WORK TO BE COMPLETED: Beneath this instruction is a block of data; output from it exactly the lines that run from the one containing "(112̄0)-oriented ordered Mg₀.₅Cd₀.₅S" through the one containing "(100)-oriented Ga₃P₂As surface", inclusive.

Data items
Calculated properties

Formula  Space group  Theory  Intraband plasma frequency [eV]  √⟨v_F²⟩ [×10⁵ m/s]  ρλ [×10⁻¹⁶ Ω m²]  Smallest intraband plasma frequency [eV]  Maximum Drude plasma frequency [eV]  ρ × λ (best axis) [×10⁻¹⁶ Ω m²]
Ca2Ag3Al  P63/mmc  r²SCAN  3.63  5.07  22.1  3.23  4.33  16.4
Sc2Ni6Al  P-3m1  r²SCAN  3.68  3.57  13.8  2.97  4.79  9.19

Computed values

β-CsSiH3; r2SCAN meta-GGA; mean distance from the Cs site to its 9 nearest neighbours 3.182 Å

--

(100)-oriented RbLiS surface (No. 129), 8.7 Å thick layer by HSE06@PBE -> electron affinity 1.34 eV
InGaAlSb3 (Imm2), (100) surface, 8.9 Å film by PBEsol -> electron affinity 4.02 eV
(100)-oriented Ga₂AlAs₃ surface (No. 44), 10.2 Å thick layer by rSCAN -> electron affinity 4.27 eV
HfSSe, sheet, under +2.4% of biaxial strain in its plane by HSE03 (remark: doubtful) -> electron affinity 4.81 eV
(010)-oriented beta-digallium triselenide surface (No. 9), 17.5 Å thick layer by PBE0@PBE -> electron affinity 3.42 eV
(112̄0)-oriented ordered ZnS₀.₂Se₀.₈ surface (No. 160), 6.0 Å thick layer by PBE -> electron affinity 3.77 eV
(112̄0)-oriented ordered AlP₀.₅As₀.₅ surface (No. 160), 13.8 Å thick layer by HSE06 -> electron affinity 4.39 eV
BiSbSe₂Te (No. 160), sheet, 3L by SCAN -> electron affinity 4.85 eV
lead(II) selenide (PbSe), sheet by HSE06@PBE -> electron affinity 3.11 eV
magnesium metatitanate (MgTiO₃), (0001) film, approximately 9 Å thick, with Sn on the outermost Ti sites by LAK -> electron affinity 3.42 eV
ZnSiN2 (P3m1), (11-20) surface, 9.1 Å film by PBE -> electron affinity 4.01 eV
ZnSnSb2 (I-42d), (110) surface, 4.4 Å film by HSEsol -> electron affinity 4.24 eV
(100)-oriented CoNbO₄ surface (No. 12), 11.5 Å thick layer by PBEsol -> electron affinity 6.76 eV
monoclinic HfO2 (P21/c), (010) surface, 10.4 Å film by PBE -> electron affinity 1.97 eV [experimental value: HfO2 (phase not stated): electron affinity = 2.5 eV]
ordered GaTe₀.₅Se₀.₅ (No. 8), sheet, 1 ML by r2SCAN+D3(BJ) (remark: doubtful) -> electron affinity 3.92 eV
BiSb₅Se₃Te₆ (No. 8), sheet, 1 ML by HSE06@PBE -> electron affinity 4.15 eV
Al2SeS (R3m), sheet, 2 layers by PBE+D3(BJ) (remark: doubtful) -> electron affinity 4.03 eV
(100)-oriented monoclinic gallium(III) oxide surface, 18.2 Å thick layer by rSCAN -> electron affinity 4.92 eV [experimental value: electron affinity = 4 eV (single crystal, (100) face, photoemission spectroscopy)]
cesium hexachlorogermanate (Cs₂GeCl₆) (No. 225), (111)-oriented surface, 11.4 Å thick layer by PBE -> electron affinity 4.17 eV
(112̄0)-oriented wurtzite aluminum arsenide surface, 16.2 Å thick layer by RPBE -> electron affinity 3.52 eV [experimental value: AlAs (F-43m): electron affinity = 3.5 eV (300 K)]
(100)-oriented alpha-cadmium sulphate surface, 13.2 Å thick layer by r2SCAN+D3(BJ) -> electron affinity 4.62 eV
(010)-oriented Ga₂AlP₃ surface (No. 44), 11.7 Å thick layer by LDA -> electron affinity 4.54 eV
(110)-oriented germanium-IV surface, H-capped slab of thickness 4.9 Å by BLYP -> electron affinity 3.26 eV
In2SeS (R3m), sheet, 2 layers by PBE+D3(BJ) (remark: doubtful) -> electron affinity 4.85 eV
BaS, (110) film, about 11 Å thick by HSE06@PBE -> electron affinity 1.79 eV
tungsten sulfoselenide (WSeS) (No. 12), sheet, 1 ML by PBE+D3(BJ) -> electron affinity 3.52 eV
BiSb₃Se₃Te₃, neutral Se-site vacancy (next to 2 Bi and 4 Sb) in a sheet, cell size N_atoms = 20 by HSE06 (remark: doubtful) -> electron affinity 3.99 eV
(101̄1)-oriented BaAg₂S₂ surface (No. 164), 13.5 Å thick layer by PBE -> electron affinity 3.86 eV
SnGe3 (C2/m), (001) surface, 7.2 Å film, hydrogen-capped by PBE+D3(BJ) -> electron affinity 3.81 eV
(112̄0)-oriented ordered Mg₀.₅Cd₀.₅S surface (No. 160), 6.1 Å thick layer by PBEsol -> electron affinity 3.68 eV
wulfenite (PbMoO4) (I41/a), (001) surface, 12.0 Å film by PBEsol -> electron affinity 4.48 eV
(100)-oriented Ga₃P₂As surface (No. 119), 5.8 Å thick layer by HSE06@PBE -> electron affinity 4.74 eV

SOLVED EXERCISE:
(112̄0)-oriented ordered Mg₀.₅Cd₀.₅S surface (No. 160), 6.1 Å thick layer by PBEsol -> electron affinity 3.68 eV
wulfenite (PbMoO4) (I41/a), (001) surface, 12.0 Å film by PBEsol -> electron affinity 4.48 eV
(100)-oriented Ga₃P₂As surface (No. 119), 5.8 Å thick layer by HSE06@PBE -> electron affinity 4.74 eV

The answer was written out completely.